## [PROBLEM TO SOLVE]
According to the passage on college admissions, by what percentage did applications to Tufts University increase for the class of 2017?

## [DOCUMENT TEXT]
▽

These are the parents and children that I have been speaking to all year about the unlikeness of their children getting into many of the schools on their lists. The college admissions process is more brutal than ever.
Selective colleges around the country experienced another dramatic increase in application numbers for the class of 2017, leaving even more room for rejections, the rejections of talented, spectacular students. Sadly, numbers don’t lie. New York University apps went up 17 percent, Tufts University apps increased 11 percent, and the University of Chicago apps skyrocketed 20 percent. Public universities also saw record numbers of applications as the escalating price of college has driven students to apply to several more colleges than usual. The Ivy League admitted fewer students than ever, making other colleges even more competitive.
These stats didn’t mean that their children shouldn’t apply. It just meant they should have applied with their eyes wide open.
However, many parents, their children’s rightful advocates, have held unrealistic expectations despite evidence — statistical and qualitative — that their children would most likely not get into some of the top colleges on their lists.
Yet, these high school seniors have outstanding choices. We need to help our high school seniors make some college acceptance lemonade.
One young lady I know got admitted to Wellesley College and the University of California, Santa Cruz. Another got into George Washington University and NYU-Poly, while another got accepted to Point Park University’s Conservatory of Performing Arts and the University of Oklahoma’s musical theatre program. These students have wonderful choices, and yet they are not as happy as they should be. They believe they should have had better options.
Those feelings are natural, temporarily. No one likes rejection. So it’s our job to help guide and focus these students. They were admitted to wonderful college with great professors, amazing study abroad opportunities, specialized internships, and other programs that will make other students jealous. No college is so unique that attending it will limit a student’s future, except maybe the Ringling Bros. and Barnum & Bailey Clown College. And yet even clowns from different backgrounds make it into the Big Top.

△

## [PROVIDED RECORDS]
▽

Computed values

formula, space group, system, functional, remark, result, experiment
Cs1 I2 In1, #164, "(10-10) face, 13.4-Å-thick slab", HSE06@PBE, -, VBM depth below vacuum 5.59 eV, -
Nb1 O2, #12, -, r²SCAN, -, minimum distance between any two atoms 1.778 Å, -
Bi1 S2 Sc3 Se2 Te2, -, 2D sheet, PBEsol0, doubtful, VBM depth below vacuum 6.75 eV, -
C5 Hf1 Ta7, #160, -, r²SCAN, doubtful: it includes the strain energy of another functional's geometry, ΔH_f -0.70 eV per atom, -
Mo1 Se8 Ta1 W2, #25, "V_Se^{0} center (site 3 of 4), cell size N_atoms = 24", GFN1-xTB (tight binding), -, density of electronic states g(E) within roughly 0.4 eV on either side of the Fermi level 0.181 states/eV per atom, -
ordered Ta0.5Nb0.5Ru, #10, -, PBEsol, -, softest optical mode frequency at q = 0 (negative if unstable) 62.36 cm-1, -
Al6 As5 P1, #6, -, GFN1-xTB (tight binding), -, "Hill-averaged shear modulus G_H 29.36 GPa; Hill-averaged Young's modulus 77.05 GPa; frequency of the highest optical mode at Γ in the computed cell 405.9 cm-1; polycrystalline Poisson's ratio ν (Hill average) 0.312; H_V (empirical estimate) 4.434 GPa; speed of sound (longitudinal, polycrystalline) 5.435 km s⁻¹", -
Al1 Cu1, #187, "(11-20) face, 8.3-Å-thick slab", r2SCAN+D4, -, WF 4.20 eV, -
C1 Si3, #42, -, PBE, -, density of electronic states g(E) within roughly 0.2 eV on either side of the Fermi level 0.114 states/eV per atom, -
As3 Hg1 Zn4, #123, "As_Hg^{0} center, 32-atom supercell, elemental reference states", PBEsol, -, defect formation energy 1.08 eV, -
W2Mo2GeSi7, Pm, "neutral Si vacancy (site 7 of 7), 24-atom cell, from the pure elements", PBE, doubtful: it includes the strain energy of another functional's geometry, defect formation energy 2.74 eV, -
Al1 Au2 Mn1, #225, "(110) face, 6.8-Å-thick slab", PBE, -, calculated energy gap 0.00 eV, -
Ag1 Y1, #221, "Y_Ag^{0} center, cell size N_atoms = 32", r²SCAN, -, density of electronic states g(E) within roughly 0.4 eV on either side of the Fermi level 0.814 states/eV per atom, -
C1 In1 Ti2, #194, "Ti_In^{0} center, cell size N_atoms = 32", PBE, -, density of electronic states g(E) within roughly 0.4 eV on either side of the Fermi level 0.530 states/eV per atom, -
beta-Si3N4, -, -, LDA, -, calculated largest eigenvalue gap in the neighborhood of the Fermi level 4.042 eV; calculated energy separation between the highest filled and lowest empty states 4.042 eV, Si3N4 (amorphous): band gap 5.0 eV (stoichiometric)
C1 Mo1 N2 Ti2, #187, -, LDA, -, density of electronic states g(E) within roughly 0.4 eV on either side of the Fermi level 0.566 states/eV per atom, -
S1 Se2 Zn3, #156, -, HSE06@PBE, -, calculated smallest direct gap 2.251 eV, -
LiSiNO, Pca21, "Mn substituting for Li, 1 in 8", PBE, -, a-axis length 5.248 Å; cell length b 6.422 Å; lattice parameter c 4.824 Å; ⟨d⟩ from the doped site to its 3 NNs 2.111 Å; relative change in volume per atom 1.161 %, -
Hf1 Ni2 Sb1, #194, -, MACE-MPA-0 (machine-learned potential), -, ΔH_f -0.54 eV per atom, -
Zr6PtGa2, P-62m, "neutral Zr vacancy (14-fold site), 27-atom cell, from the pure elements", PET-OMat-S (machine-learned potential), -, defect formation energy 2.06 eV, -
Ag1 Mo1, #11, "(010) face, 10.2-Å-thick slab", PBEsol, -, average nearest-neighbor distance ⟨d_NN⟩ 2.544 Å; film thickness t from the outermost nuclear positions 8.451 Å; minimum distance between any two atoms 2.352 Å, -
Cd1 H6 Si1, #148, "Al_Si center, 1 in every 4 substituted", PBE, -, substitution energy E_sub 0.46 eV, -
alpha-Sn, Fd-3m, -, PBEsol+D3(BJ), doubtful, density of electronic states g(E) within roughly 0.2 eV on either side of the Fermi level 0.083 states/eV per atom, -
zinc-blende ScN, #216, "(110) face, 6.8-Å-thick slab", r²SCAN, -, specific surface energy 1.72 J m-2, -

△

## [SOLUTION FOR THIS PROBLEM]
11 percent